**Instructions to follow**
Your task is to repeat exactly the lines below between the line holding "800 nm 1 points" and the line holding "surface absorbs 51", inclusive, and only those.

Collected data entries
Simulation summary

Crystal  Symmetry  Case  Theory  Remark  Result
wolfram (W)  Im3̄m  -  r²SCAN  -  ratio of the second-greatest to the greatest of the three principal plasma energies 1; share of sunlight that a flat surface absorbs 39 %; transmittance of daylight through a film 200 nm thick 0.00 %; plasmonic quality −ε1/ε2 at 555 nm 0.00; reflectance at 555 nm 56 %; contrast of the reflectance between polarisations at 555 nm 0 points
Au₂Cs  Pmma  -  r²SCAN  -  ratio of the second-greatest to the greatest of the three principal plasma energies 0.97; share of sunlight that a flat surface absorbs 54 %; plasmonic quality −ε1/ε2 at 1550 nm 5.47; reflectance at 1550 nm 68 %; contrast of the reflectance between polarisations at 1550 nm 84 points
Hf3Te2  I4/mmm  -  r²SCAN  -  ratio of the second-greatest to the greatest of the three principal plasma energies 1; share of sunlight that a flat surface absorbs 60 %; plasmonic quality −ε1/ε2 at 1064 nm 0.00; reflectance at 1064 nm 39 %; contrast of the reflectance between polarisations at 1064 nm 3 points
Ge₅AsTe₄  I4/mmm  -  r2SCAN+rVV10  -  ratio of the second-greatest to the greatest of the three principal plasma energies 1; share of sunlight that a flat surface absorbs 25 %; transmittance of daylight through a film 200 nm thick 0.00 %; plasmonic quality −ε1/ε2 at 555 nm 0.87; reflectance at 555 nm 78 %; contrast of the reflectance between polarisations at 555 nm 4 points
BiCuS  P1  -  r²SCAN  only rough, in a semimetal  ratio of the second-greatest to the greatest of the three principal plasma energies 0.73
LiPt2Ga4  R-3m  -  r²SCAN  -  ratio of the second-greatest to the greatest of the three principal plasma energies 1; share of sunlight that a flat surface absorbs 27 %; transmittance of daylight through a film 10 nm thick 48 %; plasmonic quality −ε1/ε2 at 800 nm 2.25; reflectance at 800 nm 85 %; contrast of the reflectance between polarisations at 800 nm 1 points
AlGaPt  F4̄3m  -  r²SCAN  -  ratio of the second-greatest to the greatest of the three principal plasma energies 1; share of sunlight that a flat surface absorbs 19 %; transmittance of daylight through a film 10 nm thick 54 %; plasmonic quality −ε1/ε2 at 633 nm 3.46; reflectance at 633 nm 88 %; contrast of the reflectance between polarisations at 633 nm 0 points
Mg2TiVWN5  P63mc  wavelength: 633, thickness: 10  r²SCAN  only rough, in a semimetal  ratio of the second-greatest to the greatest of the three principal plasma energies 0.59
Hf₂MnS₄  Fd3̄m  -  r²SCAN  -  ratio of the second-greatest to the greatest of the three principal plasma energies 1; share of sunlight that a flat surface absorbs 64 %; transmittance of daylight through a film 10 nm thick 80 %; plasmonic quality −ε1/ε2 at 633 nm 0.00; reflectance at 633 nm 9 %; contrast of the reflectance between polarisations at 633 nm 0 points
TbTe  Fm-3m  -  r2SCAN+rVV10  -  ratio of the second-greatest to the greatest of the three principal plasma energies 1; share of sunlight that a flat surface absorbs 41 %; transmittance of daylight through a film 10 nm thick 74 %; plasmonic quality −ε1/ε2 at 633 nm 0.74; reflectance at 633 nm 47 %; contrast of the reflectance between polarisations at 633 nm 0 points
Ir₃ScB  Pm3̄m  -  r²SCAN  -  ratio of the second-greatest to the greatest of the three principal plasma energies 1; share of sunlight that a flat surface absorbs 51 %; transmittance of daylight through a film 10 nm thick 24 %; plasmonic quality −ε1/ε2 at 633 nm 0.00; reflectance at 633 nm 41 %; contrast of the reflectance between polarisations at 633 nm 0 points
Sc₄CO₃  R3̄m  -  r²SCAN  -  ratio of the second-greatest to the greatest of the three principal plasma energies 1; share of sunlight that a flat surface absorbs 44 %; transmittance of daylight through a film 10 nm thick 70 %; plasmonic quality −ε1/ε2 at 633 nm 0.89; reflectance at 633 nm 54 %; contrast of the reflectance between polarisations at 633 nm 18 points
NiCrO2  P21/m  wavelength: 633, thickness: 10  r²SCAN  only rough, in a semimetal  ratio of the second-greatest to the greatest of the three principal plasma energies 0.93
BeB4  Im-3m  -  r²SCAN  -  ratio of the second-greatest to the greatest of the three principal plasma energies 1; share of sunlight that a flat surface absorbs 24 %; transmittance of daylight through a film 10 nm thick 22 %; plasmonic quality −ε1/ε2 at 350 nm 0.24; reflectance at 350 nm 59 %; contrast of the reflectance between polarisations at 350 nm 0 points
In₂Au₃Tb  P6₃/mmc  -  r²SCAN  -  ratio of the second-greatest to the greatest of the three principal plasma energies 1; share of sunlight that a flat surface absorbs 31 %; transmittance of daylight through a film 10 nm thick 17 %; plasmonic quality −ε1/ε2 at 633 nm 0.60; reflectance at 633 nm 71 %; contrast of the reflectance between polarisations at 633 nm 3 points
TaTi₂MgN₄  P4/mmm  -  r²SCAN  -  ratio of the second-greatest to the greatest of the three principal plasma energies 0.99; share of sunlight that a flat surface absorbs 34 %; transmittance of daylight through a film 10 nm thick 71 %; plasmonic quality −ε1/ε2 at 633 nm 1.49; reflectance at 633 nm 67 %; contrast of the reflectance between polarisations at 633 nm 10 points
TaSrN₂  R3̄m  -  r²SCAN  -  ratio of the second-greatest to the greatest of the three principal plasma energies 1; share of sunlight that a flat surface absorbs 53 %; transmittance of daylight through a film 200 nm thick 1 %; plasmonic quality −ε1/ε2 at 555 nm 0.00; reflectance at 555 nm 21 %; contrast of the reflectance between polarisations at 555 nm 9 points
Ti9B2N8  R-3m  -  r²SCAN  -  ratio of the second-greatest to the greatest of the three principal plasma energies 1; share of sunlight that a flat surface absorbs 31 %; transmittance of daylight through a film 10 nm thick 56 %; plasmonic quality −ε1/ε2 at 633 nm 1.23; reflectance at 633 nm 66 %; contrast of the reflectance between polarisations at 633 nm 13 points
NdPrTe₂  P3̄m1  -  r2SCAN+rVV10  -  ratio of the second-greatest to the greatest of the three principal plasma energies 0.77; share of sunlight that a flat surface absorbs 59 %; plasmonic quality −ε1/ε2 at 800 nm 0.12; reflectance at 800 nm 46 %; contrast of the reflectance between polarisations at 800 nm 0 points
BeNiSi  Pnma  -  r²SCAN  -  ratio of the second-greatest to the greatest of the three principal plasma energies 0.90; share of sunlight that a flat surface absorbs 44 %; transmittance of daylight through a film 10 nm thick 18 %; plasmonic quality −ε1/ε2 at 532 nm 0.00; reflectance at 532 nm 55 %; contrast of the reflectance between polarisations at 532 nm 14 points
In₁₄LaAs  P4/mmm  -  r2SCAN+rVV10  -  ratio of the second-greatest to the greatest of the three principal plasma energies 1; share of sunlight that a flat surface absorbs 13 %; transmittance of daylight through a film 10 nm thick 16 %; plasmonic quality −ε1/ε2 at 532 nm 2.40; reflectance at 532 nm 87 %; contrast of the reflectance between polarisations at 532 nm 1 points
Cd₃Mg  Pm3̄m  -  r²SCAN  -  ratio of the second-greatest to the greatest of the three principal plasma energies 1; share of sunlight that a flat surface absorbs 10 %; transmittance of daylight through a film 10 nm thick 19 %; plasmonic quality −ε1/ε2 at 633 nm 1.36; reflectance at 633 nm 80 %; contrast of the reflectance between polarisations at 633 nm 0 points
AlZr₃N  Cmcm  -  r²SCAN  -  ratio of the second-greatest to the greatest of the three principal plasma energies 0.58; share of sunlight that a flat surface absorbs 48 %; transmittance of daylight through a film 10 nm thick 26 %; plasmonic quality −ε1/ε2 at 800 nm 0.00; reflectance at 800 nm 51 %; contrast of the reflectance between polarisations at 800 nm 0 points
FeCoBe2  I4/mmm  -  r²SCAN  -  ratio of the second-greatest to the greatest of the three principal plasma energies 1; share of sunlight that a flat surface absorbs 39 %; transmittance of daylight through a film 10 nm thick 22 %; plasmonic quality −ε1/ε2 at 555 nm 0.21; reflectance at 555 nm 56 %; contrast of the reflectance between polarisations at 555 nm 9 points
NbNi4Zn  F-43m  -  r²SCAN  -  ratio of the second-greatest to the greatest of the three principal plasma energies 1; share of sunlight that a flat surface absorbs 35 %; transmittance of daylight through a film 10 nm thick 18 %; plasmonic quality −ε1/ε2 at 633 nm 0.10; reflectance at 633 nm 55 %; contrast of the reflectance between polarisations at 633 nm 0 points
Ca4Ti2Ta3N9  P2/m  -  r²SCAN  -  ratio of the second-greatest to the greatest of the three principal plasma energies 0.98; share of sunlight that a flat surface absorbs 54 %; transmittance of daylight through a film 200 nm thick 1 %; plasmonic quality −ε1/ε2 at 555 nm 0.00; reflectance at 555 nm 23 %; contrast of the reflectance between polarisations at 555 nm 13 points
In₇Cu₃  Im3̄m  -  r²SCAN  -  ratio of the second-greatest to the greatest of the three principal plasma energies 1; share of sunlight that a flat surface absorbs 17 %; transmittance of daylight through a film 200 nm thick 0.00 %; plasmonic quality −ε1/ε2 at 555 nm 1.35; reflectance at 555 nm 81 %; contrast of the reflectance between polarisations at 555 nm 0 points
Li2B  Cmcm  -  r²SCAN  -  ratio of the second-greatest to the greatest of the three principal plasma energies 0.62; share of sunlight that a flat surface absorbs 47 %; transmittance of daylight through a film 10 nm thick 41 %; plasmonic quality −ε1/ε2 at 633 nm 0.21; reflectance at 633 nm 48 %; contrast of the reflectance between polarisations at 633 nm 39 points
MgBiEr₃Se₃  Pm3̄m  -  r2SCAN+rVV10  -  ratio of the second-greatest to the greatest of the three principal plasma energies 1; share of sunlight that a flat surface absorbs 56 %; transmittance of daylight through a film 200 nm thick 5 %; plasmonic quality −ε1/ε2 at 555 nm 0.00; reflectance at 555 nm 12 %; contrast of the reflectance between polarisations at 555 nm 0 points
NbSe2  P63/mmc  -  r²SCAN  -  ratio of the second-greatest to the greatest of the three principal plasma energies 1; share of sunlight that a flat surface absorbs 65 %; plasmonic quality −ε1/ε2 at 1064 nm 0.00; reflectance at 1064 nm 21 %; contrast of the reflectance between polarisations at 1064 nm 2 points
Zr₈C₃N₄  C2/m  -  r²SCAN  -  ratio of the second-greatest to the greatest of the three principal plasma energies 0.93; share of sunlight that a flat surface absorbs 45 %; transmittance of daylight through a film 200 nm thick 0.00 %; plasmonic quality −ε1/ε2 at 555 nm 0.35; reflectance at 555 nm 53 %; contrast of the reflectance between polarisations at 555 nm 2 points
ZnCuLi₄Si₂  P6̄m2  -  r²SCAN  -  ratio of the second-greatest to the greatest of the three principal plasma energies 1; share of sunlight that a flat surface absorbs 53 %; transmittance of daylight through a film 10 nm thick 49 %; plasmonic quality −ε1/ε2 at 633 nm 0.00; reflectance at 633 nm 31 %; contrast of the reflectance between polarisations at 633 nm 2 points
--
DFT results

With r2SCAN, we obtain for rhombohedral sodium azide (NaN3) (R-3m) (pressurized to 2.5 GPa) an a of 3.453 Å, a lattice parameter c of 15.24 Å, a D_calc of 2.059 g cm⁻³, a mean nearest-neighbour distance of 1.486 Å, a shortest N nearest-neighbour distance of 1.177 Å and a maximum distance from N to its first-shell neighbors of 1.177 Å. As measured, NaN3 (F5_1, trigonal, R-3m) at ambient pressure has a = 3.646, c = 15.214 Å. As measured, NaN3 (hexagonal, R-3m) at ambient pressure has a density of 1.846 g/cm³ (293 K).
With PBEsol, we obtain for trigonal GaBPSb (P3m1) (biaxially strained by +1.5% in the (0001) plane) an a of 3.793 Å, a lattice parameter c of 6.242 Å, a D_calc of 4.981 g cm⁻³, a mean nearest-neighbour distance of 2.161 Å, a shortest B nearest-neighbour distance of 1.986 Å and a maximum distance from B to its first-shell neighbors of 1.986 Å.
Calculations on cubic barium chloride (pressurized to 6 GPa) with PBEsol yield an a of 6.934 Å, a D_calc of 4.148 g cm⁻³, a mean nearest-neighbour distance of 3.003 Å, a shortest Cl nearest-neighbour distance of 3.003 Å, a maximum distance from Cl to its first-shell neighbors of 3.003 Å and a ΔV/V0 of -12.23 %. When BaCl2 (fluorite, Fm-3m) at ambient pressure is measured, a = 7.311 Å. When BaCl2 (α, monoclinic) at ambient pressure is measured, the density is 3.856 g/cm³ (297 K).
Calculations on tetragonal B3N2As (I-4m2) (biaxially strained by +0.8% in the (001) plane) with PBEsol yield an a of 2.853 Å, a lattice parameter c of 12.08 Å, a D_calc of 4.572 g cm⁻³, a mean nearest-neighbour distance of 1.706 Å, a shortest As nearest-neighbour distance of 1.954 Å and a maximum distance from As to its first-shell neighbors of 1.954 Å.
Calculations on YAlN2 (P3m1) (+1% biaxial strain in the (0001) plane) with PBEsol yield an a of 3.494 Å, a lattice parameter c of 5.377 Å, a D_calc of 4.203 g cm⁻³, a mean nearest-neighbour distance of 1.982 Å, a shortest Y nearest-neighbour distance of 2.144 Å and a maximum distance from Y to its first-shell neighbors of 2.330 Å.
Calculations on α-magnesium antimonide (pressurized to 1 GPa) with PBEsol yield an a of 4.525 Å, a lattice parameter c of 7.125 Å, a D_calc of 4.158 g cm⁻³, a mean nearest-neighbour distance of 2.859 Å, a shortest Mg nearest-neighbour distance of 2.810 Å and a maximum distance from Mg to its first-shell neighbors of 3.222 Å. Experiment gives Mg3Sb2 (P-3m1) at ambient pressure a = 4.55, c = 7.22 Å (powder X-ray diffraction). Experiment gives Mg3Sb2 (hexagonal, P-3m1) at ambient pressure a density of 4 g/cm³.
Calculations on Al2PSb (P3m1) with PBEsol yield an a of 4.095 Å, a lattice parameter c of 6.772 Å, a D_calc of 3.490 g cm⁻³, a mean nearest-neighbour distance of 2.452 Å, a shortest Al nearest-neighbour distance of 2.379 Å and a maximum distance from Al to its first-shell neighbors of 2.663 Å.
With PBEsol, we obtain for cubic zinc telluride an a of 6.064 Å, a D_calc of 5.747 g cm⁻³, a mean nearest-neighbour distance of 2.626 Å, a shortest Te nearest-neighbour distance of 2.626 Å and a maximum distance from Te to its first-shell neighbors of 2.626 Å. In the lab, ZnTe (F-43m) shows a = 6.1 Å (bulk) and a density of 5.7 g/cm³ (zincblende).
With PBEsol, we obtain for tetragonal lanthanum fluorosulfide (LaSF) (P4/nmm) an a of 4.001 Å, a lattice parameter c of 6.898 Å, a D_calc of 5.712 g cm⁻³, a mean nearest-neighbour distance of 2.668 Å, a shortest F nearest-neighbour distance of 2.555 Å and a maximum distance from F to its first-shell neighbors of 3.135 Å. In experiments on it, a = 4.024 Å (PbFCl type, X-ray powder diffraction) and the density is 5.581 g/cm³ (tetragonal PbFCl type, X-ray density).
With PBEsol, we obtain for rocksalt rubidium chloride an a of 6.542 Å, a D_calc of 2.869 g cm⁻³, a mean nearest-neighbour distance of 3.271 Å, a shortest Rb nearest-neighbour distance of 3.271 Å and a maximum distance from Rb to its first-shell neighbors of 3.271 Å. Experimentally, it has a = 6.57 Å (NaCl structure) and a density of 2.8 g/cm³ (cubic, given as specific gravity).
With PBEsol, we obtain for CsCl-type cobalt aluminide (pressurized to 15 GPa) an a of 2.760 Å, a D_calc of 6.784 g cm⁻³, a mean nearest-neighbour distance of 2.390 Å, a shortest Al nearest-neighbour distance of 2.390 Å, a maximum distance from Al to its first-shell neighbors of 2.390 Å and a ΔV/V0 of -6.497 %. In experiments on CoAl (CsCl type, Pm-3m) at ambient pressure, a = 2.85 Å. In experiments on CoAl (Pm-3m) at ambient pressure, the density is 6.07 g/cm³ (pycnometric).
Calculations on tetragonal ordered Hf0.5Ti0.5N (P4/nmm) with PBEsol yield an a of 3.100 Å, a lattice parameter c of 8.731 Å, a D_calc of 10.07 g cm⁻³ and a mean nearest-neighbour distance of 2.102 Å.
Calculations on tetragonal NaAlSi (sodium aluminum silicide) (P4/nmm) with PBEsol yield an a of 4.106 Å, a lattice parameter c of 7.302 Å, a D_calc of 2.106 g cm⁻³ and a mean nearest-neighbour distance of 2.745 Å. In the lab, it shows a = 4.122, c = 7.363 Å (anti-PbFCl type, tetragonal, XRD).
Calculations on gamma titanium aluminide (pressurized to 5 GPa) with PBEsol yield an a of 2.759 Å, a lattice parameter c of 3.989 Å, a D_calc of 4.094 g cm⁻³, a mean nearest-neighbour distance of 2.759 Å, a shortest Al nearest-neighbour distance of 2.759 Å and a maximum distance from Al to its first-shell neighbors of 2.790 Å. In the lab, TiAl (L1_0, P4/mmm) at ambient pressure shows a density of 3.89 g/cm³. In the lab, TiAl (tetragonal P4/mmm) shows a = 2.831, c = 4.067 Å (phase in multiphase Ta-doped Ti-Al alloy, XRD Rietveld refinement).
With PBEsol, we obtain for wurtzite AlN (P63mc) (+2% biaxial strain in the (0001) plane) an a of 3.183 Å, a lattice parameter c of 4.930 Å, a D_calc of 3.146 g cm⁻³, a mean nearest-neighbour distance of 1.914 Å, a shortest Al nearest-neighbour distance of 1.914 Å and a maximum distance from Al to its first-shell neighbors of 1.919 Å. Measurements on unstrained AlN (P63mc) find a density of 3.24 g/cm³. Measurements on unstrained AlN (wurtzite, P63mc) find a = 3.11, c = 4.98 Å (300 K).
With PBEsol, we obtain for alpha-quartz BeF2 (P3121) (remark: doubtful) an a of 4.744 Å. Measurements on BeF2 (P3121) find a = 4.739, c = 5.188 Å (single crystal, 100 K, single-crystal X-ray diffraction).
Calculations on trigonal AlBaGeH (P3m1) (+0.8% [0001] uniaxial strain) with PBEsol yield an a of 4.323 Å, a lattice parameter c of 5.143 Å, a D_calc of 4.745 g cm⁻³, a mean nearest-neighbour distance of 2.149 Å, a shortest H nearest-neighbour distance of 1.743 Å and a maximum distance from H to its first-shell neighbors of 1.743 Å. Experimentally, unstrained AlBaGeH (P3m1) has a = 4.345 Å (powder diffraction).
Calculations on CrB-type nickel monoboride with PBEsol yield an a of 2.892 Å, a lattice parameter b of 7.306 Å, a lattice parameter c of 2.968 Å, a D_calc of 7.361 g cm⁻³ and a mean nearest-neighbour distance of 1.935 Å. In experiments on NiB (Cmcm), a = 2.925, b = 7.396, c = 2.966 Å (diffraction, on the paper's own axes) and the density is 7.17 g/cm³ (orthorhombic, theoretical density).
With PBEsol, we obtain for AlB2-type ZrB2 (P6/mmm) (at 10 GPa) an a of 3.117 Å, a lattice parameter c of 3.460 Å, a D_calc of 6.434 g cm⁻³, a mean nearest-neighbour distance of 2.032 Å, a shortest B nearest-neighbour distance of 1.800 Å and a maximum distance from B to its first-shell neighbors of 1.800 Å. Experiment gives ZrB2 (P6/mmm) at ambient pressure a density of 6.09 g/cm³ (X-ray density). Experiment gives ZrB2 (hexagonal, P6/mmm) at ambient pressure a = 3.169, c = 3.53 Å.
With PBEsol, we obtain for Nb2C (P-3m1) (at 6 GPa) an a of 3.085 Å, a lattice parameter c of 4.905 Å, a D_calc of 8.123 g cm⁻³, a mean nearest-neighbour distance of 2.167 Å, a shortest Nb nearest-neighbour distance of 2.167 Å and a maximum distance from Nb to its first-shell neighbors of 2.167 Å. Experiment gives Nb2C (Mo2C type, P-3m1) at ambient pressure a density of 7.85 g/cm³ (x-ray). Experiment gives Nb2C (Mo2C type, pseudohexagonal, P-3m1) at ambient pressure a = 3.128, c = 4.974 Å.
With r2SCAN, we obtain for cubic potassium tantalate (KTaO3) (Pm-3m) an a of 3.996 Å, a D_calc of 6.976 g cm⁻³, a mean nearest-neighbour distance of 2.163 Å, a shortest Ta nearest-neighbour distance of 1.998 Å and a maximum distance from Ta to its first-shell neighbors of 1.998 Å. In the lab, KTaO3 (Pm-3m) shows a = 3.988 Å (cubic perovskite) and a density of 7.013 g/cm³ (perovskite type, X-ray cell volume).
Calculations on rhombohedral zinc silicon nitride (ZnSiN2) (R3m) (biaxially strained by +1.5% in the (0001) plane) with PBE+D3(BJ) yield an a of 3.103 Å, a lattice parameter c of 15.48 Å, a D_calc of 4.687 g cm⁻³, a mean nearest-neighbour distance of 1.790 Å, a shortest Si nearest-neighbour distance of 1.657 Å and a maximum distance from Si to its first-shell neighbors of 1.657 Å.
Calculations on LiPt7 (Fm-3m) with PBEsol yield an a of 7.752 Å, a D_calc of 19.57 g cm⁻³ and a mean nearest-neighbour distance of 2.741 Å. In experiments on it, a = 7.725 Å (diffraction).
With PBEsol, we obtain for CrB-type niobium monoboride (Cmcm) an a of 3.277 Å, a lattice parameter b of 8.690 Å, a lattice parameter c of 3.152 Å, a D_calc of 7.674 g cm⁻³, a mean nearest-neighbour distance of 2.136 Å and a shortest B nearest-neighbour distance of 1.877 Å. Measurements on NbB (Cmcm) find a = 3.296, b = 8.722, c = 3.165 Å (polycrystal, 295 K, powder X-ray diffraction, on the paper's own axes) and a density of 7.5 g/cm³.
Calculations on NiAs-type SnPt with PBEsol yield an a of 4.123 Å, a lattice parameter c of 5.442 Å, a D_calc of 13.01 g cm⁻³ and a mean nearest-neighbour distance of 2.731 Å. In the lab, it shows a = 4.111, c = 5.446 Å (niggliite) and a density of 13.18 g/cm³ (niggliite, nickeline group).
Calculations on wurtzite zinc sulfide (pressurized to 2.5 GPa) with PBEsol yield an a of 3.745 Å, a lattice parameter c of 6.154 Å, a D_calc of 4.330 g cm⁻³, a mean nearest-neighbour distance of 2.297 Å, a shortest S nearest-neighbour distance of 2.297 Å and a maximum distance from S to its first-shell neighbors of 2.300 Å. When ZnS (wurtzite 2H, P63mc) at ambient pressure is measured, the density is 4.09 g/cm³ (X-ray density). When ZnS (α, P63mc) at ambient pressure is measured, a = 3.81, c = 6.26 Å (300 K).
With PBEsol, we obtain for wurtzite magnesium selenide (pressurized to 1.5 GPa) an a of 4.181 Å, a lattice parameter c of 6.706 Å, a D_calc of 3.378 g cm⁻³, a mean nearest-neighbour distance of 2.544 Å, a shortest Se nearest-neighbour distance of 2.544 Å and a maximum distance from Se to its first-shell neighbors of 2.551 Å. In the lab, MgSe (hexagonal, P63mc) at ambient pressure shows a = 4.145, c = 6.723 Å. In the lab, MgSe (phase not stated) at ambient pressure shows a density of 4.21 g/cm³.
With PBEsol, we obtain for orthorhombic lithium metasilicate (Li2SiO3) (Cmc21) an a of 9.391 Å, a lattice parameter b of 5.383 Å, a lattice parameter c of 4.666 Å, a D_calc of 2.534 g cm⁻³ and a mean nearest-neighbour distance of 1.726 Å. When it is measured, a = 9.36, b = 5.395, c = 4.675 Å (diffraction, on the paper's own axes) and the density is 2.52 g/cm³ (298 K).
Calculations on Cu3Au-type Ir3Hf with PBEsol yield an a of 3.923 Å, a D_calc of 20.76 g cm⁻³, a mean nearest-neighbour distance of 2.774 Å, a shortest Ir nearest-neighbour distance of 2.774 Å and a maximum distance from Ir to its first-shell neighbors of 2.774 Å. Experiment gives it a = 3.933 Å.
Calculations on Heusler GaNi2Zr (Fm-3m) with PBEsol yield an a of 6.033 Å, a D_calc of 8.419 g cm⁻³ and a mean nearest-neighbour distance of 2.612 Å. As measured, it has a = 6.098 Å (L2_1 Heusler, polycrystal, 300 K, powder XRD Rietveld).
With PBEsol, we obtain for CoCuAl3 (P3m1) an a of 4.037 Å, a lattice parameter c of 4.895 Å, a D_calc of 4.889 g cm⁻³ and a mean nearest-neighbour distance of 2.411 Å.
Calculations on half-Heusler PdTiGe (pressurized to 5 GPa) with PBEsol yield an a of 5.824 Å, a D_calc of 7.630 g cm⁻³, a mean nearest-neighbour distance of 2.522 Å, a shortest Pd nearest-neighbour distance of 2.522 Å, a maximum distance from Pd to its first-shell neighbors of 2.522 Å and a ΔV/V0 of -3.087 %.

**Written response**
LiPt2Ga4  R-3m  -  r²SCAN  -  ratio of the second-greatest to the greatest of the three principal plasma energies 1; share of sunlight that a flat surface absorbs 27 %; transmittance of daylight through a film 10 nm thick 48 %; plasmonic quality −ε1/ε2 at 800 nm 2.25; reflectance at 800 nm 85 %; contrast of the reflectance between polarisations at 800 nm 1 points
AlGaPt  F4̄3m  -  r²SCAN  -  ratio of the second-greatest to the greatest of the three principal plasma energies 1; share of sunlight that a flat surface absorbs 19 %; transmittance of daylight through a film 10 nm thick 54 %; plasmonic quality −ε1/ε2 at 633 nm 3.46; reflectance at 633 nm 88 %; contrast of the reflectance between polarisations at 633 nm 0 points
Mg2TiVWN5  P63mc  wavelength: 633, thickness: 10  r²SCAN  only rough, in a semimetal  ratio of the second-greatest to the greatest of the three principal plasma energies 0.59
Hf₂MnS₄  Fd3̄m  -  r²SCAN  -  ratio of the second-greatest to the greatest of the three principal plasma energies 1; share of sunlight that a flat surface absorbs 64 %; transmittance of daylight through a film 10 nm thick 80 %; plasmonic quality −ε1/ε2 at 633 nm 0.00; reflectance at 633 nm 9 %; contrast of the reflectance between polarisations at 633 nm 0 points
TbTe  Fm-3m  -  r2SCAN+rVV10  -  ratio of the second-greatest to the greatest of the three principal plasma energies 1; share of sunlight that a flat surface absorbs 41 %; transmittance of daylight through a film 10 nm thick 74 %; plasmonic quality −ε1/ε2 at 633 nm 0.74; reflectance at 633 nm 47 %; contrast of the reflectance between polarisations at 633 nm 0 points
Ir₃ScB  Pm3̄m  -  r²SCAN  -  ratio of the second-greatest to the greatest of the three principal plasma energies 1; share of sunlight that a flat surface absorbs 51 %; transmittance of daylight through a film 10 nm thick 24 %; plasmonic quality −ε1/ε2 at 633 nm 0.00; reflectance at 633 nm 41 %; contrast of the reflectance between polarisations at 633 nm 0 points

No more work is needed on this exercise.